- **PROBLEM TO WORK ON**
Restate exactly the lines from the top of the listing below to the line containing "PBEsol+DMFT (w2dynamics) | 10×10×10"; the remaining lines are not wanted.
===============
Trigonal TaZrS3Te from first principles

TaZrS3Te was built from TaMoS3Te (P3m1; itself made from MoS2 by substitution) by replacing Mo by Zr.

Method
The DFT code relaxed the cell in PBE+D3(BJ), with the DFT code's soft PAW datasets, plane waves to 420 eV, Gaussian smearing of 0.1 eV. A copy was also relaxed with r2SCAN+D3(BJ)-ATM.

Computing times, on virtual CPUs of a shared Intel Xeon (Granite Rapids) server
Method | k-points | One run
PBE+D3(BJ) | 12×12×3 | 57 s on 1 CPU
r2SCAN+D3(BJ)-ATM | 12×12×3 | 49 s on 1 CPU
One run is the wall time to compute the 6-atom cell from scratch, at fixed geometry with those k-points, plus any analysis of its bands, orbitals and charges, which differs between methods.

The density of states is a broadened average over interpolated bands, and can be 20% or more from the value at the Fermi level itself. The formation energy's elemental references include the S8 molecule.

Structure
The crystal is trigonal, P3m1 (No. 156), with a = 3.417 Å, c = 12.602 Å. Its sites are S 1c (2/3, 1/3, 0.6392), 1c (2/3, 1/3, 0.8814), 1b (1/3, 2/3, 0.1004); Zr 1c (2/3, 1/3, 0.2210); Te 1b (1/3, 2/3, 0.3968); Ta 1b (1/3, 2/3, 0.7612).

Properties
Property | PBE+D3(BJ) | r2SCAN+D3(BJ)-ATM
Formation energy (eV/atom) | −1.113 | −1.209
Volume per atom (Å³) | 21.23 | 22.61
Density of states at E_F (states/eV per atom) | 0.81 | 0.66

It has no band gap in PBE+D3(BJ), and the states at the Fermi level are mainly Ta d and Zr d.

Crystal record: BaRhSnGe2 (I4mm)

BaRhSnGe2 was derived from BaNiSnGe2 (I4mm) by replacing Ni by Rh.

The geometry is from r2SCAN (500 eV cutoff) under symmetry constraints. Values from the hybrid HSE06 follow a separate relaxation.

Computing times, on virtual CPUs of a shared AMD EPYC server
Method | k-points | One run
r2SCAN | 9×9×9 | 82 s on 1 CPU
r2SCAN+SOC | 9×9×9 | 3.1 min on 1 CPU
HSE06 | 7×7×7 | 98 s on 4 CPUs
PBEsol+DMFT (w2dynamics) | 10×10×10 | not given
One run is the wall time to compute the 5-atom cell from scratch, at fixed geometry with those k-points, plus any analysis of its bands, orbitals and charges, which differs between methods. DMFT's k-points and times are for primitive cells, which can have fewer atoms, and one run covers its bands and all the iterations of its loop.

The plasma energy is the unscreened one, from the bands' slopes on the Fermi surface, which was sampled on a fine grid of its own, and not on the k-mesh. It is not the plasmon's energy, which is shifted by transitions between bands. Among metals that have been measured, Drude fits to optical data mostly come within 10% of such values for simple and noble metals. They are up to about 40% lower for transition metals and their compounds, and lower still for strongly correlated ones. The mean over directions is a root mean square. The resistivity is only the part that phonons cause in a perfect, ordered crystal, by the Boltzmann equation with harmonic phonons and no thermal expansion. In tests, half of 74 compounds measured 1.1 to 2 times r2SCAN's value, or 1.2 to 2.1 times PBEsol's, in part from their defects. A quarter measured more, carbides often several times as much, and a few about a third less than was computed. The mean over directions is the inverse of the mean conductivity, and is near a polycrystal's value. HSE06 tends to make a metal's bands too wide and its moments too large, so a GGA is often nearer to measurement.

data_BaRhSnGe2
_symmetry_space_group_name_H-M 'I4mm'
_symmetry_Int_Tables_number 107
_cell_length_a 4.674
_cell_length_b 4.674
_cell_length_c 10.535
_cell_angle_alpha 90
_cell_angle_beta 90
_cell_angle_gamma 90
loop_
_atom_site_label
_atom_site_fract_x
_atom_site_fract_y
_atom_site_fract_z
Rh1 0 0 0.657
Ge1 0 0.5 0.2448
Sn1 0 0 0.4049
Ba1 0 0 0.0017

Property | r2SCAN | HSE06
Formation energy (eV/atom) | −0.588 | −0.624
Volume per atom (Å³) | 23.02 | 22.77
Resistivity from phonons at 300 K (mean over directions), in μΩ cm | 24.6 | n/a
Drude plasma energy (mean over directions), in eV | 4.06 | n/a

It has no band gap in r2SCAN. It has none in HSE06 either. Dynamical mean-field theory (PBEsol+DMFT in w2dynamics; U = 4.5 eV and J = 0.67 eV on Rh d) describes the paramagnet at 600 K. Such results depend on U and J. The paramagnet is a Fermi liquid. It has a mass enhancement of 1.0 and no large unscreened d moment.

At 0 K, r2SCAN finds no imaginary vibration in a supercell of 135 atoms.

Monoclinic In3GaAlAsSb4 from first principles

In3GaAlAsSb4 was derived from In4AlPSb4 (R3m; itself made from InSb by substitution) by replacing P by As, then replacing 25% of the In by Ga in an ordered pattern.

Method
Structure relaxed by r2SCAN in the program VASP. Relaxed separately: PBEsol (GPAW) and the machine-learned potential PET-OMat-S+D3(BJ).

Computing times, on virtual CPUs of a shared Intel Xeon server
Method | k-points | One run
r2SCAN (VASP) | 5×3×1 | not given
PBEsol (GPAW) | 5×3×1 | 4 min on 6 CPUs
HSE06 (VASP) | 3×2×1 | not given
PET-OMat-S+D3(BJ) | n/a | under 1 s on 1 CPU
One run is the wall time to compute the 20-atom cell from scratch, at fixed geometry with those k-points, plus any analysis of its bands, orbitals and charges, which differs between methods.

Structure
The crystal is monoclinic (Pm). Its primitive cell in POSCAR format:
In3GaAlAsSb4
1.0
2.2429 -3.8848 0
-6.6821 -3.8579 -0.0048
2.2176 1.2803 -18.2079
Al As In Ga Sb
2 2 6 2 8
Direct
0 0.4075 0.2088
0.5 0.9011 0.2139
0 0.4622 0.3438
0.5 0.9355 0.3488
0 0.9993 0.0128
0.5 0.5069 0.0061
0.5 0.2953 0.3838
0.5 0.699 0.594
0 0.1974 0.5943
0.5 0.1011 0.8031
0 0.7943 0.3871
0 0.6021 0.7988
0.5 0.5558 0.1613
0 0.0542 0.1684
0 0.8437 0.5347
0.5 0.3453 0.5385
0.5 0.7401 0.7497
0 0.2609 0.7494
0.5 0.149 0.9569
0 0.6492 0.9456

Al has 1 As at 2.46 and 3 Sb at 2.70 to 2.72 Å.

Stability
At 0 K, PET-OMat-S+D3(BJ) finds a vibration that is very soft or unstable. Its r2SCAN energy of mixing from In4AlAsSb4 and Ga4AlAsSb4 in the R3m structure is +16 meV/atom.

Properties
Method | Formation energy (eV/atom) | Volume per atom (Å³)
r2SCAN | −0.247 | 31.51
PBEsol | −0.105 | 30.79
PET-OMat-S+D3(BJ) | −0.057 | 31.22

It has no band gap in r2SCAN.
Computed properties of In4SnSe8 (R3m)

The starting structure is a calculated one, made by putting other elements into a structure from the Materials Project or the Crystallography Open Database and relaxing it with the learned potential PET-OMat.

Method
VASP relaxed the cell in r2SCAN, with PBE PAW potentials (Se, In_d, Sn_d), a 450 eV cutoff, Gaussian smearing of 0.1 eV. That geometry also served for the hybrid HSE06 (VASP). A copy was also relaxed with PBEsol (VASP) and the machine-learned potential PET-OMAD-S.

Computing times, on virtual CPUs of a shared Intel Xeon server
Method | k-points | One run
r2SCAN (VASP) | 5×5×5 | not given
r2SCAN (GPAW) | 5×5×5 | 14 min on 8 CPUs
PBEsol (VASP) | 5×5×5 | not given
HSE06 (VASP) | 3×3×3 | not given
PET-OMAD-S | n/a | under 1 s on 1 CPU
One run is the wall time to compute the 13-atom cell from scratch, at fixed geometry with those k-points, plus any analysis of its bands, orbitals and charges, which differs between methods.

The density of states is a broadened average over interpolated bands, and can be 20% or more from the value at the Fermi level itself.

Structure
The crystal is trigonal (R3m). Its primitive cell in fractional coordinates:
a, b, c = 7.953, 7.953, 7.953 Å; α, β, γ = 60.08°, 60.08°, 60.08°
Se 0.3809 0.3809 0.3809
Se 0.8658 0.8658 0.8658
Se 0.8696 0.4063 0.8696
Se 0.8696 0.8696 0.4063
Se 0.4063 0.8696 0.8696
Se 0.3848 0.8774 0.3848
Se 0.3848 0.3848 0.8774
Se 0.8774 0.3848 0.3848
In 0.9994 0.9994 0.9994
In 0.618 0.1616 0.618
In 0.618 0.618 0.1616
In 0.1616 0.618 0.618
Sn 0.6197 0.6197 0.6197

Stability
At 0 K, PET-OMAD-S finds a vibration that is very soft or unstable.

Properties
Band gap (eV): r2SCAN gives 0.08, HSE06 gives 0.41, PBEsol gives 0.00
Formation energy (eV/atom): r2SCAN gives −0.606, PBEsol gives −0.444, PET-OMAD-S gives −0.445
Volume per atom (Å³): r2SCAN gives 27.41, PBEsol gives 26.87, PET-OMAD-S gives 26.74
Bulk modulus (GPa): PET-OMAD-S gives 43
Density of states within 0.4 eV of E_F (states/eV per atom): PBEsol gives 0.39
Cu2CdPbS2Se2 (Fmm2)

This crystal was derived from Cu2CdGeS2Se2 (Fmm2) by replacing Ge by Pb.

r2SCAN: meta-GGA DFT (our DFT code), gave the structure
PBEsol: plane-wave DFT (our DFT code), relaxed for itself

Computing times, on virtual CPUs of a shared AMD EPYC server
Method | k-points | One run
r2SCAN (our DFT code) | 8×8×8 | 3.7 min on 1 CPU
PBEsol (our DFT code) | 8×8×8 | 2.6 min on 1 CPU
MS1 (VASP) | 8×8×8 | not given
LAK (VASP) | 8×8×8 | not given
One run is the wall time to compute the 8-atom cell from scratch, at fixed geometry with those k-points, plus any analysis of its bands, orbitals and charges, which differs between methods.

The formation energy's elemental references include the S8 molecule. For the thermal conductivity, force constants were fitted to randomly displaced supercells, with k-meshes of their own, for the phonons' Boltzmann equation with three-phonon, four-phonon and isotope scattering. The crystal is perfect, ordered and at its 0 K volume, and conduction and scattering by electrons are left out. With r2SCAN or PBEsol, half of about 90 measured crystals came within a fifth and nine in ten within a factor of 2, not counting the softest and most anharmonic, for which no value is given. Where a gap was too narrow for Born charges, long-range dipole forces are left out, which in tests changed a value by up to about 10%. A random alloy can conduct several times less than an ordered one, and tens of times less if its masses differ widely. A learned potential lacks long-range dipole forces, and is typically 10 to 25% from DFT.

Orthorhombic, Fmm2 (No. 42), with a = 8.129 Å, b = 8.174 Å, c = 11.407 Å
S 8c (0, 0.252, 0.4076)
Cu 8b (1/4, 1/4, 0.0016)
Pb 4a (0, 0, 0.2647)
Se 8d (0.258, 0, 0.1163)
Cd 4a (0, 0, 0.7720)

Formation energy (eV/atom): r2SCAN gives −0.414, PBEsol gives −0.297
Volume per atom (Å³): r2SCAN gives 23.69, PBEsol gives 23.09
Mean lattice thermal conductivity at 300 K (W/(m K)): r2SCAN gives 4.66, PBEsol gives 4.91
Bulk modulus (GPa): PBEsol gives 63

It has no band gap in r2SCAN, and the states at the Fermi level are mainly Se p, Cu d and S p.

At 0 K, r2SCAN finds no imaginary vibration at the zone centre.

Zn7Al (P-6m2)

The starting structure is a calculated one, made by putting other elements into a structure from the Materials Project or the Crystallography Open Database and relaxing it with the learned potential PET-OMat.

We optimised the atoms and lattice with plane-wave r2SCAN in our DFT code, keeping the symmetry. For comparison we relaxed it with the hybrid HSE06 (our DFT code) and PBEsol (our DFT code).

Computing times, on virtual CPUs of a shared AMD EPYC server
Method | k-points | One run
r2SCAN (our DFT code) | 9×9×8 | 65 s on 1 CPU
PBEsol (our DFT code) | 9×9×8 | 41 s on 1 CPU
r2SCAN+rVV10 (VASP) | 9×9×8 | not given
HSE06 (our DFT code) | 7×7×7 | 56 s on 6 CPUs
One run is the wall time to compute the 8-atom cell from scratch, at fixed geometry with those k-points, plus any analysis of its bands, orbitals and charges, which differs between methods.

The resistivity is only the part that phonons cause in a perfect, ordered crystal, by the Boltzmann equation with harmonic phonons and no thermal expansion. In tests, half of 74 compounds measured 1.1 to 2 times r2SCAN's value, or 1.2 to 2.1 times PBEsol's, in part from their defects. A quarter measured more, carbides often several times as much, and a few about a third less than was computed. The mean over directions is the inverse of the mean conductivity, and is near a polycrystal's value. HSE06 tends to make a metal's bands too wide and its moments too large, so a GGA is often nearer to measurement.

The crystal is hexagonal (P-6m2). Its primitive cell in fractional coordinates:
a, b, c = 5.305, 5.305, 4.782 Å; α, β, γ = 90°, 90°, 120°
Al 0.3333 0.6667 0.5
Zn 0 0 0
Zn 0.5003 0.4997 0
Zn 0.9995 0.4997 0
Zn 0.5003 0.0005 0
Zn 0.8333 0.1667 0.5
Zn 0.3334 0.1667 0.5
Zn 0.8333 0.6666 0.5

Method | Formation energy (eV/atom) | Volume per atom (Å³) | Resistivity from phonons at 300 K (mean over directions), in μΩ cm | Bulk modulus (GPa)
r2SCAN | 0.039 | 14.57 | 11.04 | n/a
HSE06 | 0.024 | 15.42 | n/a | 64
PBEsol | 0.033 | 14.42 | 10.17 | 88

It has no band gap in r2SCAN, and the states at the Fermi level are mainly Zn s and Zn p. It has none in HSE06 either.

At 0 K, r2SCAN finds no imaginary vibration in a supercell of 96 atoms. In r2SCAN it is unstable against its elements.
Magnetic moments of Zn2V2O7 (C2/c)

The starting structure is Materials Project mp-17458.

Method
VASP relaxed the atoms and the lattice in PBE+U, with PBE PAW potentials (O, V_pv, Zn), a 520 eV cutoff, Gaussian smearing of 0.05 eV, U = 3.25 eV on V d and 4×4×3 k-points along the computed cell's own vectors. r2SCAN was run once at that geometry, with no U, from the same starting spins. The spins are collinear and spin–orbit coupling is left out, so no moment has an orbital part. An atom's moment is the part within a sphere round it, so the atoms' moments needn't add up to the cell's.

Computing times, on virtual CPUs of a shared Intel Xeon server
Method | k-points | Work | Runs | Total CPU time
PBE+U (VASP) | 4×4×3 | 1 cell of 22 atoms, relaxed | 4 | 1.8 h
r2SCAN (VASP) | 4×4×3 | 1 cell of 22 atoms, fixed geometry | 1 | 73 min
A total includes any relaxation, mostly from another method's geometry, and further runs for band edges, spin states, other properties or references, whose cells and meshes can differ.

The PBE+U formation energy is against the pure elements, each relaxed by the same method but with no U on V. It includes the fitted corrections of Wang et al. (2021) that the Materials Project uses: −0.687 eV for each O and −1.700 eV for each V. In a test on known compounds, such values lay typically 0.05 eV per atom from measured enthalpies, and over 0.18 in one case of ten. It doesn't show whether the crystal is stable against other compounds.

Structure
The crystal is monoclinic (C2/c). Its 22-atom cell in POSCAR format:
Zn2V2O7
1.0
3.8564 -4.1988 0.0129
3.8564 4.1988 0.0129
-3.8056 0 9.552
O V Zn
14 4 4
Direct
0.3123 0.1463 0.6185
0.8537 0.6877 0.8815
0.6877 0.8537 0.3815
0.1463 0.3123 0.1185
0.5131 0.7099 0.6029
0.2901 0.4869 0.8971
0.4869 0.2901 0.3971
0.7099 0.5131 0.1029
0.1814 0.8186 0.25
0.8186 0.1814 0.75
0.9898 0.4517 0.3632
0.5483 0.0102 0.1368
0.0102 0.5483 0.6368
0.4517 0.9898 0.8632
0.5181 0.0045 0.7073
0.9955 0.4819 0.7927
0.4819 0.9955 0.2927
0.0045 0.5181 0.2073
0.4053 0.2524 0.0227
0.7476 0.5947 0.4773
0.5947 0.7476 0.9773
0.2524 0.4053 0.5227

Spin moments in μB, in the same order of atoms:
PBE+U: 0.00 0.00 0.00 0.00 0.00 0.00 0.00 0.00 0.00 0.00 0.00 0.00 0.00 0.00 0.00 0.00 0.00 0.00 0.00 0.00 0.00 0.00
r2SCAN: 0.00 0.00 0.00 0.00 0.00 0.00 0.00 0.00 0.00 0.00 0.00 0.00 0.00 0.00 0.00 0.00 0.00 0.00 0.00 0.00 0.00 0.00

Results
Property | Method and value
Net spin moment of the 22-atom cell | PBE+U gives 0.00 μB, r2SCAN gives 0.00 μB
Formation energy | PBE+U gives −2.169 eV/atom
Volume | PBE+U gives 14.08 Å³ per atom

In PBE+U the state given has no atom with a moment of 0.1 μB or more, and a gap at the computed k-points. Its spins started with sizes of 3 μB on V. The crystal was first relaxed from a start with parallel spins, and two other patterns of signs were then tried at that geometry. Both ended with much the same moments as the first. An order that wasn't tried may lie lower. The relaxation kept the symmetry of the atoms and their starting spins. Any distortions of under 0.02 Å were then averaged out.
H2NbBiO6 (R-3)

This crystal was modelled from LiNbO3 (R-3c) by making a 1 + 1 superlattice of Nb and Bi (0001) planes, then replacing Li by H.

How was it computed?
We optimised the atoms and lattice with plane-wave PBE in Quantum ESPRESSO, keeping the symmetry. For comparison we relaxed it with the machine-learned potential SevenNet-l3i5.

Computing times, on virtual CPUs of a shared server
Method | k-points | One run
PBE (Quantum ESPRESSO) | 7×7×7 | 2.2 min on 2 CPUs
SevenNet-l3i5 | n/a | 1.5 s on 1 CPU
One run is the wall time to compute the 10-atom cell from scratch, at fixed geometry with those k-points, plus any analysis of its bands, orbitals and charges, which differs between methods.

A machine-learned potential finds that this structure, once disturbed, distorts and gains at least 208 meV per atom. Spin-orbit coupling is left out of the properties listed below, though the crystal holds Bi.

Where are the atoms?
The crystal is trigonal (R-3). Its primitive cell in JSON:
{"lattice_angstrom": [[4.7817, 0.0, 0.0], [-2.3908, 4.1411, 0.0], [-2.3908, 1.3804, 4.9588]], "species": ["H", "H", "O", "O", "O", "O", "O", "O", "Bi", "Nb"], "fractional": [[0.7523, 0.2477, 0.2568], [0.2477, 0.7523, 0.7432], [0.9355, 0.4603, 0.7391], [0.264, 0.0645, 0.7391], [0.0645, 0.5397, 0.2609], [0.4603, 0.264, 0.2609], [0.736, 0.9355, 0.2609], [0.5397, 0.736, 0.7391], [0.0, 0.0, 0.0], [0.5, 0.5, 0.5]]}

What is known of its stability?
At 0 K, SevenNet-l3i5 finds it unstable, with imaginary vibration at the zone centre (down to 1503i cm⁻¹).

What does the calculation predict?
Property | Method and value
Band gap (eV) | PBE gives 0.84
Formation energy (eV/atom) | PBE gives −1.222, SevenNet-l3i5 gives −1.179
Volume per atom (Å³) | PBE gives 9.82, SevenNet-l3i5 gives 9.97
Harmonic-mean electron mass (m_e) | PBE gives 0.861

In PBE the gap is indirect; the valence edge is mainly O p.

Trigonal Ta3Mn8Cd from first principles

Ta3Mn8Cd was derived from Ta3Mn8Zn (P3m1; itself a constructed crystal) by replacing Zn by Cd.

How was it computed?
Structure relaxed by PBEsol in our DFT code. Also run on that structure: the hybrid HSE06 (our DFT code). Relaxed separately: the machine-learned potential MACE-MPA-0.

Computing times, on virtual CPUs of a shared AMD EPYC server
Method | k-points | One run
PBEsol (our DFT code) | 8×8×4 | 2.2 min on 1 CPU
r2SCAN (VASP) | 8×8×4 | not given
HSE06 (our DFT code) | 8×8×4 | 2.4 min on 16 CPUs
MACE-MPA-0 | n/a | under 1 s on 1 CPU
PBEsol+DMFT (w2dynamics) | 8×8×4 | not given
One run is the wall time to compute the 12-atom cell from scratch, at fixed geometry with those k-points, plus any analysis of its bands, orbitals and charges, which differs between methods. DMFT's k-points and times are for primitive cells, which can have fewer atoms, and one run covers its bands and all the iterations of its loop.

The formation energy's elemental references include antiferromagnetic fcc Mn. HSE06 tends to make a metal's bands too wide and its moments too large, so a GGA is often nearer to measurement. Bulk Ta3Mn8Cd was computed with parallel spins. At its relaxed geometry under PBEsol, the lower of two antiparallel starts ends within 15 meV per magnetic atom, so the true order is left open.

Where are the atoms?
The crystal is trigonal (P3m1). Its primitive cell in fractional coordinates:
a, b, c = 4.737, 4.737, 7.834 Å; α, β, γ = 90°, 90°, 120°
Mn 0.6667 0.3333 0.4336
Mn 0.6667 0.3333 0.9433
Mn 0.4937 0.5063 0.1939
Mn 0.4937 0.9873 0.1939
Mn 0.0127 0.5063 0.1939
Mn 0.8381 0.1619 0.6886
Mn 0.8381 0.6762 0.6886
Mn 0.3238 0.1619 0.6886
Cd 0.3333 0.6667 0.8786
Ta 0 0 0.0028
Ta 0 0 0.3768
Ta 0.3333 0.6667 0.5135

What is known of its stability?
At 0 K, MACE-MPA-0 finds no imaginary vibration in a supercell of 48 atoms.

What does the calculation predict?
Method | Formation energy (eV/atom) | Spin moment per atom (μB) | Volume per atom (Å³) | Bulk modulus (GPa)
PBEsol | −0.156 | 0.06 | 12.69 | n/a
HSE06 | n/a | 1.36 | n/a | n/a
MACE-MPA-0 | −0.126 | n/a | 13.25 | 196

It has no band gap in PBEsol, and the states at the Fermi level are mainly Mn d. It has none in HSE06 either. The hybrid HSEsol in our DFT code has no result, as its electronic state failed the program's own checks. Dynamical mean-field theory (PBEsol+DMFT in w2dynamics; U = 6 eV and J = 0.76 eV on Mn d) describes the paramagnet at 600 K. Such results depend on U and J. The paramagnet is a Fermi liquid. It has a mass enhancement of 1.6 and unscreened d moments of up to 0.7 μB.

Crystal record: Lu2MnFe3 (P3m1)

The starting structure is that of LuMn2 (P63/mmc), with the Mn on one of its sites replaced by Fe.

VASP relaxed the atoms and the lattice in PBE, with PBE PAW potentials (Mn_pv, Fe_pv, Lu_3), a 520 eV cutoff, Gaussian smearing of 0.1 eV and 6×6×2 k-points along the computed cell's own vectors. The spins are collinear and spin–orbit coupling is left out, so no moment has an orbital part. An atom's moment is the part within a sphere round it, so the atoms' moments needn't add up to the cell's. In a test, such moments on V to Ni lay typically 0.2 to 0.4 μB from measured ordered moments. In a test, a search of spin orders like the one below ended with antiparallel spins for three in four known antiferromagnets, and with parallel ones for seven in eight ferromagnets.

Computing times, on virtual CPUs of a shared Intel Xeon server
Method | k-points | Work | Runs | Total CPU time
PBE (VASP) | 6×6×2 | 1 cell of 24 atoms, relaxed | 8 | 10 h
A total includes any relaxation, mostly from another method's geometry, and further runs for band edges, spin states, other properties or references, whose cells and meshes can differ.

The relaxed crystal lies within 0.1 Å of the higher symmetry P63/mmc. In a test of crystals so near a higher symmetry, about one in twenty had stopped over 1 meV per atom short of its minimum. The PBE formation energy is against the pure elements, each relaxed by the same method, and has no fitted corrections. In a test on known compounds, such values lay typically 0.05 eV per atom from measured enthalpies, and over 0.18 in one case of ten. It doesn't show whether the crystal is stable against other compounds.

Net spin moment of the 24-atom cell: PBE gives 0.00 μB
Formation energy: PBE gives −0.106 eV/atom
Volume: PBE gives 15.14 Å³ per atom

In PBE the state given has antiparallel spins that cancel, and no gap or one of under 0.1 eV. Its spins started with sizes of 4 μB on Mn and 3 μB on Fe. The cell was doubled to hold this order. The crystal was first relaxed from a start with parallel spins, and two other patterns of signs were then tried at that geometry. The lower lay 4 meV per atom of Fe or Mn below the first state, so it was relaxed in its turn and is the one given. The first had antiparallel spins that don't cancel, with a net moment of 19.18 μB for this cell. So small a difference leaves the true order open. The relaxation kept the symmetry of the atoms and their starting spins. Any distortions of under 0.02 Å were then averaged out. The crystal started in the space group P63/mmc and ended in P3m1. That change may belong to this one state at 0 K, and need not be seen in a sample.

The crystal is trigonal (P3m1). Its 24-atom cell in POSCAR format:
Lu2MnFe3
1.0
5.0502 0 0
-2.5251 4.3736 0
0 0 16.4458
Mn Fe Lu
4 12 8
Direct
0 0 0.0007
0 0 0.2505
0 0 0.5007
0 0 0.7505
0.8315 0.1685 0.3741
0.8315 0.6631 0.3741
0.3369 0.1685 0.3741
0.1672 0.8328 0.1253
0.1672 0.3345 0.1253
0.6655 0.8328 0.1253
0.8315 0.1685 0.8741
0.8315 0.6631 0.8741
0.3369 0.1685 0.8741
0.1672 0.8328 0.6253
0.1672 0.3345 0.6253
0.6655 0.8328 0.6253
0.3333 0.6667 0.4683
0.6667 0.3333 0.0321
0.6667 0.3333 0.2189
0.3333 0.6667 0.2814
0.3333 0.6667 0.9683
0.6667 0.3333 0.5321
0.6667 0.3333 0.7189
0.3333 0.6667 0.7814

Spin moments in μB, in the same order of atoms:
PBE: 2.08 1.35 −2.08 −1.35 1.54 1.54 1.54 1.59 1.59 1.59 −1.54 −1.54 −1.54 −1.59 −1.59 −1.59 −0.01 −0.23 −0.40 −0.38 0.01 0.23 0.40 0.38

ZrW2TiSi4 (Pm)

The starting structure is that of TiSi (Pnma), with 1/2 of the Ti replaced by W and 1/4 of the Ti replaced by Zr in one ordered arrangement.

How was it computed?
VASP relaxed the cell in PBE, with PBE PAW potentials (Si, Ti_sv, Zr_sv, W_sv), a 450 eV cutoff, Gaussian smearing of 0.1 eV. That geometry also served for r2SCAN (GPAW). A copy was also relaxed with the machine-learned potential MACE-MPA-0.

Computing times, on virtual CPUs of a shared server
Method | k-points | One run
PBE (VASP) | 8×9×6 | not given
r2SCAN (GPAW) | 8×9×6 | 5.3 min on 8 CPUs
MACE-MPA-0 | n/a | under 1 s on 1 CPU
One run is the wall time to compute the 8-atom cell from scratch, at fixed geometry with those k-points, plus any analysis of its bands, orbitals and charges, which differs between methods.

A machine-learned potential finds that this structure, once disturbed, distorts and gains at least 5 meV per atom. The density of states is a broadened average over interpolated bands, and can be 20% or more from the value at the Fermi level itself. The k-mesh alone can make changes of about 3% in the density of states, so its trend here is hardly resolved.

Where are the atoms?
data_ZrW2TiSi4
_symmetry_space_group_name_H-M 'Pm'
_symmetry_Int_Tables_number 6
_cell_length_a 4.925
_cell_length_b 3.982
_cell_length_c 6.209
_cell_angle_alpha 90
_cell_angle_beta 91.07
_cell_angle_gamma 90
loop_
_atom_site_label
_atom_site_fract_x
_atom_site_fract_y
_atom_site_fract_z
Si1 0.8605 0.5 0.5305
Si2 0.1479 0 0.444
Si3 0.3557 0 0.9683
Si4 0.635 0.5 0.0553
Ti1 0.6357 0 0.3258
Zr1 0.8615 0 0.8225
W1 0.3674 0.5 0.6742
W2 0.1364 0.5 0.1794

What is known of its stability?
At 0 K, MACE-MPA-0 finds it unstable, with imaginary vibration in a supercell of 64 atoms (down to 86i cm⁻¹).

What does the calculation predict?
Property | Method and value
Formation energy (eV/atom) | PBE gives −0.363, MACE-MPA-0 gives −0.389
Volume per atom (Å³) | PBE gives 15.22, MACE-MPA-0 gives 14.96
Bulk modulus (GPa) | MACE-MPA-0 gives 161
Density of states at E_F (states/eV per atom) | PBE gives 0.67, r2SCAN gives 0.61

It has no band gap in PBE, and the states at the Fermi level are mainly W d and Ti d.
===============
- **PROBLEM SOLUTION**
Trigonal TaZrS3Te from first principles

TaZrS3Te was built from TaMoS3Te (P3m1; itself made from MoS2 by substitution) by replacing Mo by Zr.

Method
The DFT code relaxed the cell in PBE+D3(BJ), with the DFT code's soft PAW datasets, plane waves to 420 eV, Gaussian smearing of 0.1 eV. A copy was also relaxed with r2SCAN+D3(BJ)-ATM.

Computing times, on virtual CPUs of a shared Intel Xeon (Granite Rapids) server
Method | k-points | One run
PBE+D3(BJ) | 12×12×3 | 57 s on 1 CPU
r2SCAN+D3(BJ)-ATM | 12×12×3 | 49 s on 1 CPU
One run is the wall time to compute the 6-atom cell from scratch, at fixed geometry with those k-points, plus any analysis of its bands, orbitals and charges, which differs between methods.

The density of states is a broadened average over interpolated bands, and can be 20% or more from the value at the Fermi level itself. The formation energy's elemental references include the S8 molecule.

Structure
The crystal is trigonal, P3m1 (No. 156), with a = 3.417 Å, c = 12.602 Å. Its sites are S 1c (2/3, 1/3, 0.6392), 1c (2/3, 1/3, 0.8814), 1b (1/3, 2/3, 0.1004); Zr 1c (2/3, 1/3, 0.2210); Te 1b (1/3, 2/3, 0.3968); Ta 1b (1/3, 2/3, 0.7612).

Properties
Property | PBE+D3(BJ) | r2SCAN+D3(BJ)-ATM
Formation energy (eV/atom) | −1.113 | −1.209
Volume per atom (Å³) | 21.23 | 22.61
Density of states at E_F (states/eV per atom) | 0.81 | 0.66

It has no band gap in PBE+D3(BJ), and the states at the Fermi level are mainly Ta d and Zr d.

Crystal record: BaRhSnGe2 (I4mm)

BaRhSnGe2 was derived from BaNiSnGe2 (I4mm) by replacing Ni by Rh.

The geometry is from r2SCAN (500 eV cutoff) under symmetry constraints. Values from the hybrid HSE06 follow a separate relaxation.

Computing times, on virtual CPUs of a shared AMD EPYC server
Method | k-points | One run
r2SCAN | 9×9×9 | 82 s on 1 CPU
r2SCAN+SOC | 9×9×9 | 3.1 min on 1 CPU
HSE06 | 7×7×7 | 98 s on 4 CPUs
PBEsol+DMFT (w2dynamics) | 10×10×10 | not given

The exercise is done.